NEW YORK — After Len Dawson made his debut as a host of HBO's "Inside the NFL" in 1978, he couldn't critique his work because his home city was not yet hooked up for cable TV.
"I live in Kansas City, Mo., and back then I never saw the finished product unless I called up friends in Kansas City, Kan., which did have HBO, and told them I was coming over to watch," Dawson recalled last week before taping the 30th-anniversary show of what has become a television staple for football fans. "It's certainly changed."
All of pro football has changed in those three decades, of course. But the easygoing style and a willingness to broach controversial subjects have remained constants on the program. Through cast changes and competition from all brands of media, the camaraderie of the hosts, the humorous banter and pointed analysis have made "Inside the NFL" appointment viewing not only for fans, but for players throughout the league.
"This show was so original when it began -- no one was doing anything close to what this show was -- and it still has the best of all worlds. Not only do we have previews of upcoming games, but all of this incredible footage from NFL Films," said Cris Collinsworth, who is now the host of the weekly program, along with Dan Marino, Cris Carter and Bob Costas.

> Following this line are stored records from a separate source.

First-principles data

FePt$_{2}$Zn [Pmmm], all spins aligned parallel / optPBE-vdW / atomic volume: 14.6 A^3/atom
ZrPd6Ga [Amm2], +1.5% biaxial strain in the (001) plane / PBEsol / calculated VBM–CBM gap: 0.00 eV
Zr4N2O5 [I4cm] / PBEsol (remark: without LO-TO splitting) / highest optical phonon frequency at Γ: 753 cm^-1
BiCrO$_{3}$ (bismuth chromite) [R3c] / PBEsol (remark: not the ground state) / magnetic moment: 0.60 μB/atom [experiment: BiCrO3 (C2/c): saturation moment per atom 0.01 μB (in a saturating field, approximate weak net moment of antiferromagnet, below 120 K)]
In4Te2SeS [R3m] / r2SCAN+D3(BJ) / second-order elastic constant C$_{33}$: 28.98 GPa / second-order elastic constant C$_{44}$: 10.04 GPa / Poisson's ratio (Voigt–Reuss–Hill average): 0.262
Mg$_{4}$ZnS$_{5}$ [R-3m] / PBEsol / formation energy per atom: -1.29 eV/atom
CBr$_{2}$Se$_{4}$ [Pna2$_{1}$] / PET-OMAD-S (machine-learned potential) (remark: doubtful: it includes the strain energy of another functional's geometry) / formation energy per atom: 0.11 eV/atom
CuBC$_{4}$N$_{4}$ (copper(I) tetracyanoborate) [P-43m], biaxially strained by +1% in the (110) plane / rSCAN / calculated VBM–CBM gap: 3.35 eV
La2AlSi2 [Immm] / PBEsol / DOS within ~0.2 eV of E$_{F}$: 0.773 states/eV per atom / VRH shear modulus G: 48.30 GPa / Hill Young's modulus E$_{H}$: 119.5 GPa / Poisson's ratio (Voigt–Reuss–Hill average): 0.237 / polycrystalline longitudinal elastic wave velocity v$_{l}$: 5.153 km/s / transverse elastic wave velocity in the polycrystal: 3.023 km/s
Y$_{3}$ScAl$_{4}$O$_{12}$ [Pm] / PBEsol / VRH shear modulus G: 117.7 GPa / Hill Young's modulus E$_{H}$: 297.0 GPa / Poisson's ratio (Voigt–Reuss–Hill average): 0.261 / polycrystalline longitudinal elastic wave velocity v$_{l}$: 8.444 km/s / transverse elastic wave velocity in the polycrystal: 4.800 km/s
Hf$_{3}$PtS$_{7}$Se [P3m1] / SCAN / electron effective mass m*: 0.60 m_e
YPdAl$_{5}$ [P4/mmm], +0.5% uniaxial strain parallel to [100] / PET-OMAD-S (machine-learned potential) / atomic volume: 18.0 A^3/atom
Co$_{4}$Pd$_{5}$Ni [P2/m] / PBEsol+DMFT / largest screened d-shell local moment in the paramagnetic phase: 1.809 Bohr magnetons / largest instantaneous d-shell moment m$_{inst}$: 1.953 Bohr magnetons
Cu3AuZn [C2/c] / r2SCAN / length of lattice vector a: 4.555 Å / b: 13.31 Å / c: 4.579 Å / calculated density: 11.44 g/cm3 / mean NN distance: 2.595 Å / β (conventional cell): 108.7 °
Mo10CuAgAl4 [I-42m] / SevenNet-0 (machine-learned potential) / second-order elastic constant C$_{44}$: 47.28 GPa / Poisson's ratio (Voigt–Reuss–Hill average): 0.338 / polycrystalline longitudinal elastic wave velocity v$_{l}$: 5.900 km/s / transverse elastic wave velocity in the polycrystal: 2.916 km/s / Debye temperature from elastic constants: 391.2 K
Rh2Pd7 [Fmmm] / r2SCAN (remark: doubtful; without LO-TO splitting) / highest optical phonon frequency at Γ: 201 cm^-1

The show debuted in a studio in Philadelphia in 1977, with local announcer Al Meltzer and former Eagle Chuck Bednarik as hosts.
A year later, Nick Buoniconti came aboard. He and Dawson clicked immediately and became an institution on the show, lasting through the 2002 season. Before partnering in front of the cameras, they were quite familiar with each other on the field.
"Nick and I started in the AFL in 1962 and I kept saying to him I was the reason he became a starter in New England," Dawson said. "I had a heck of a game up in Boston and Nick wasn't the starter. The coach then said he needed a better middle linebacker and Nick got the job."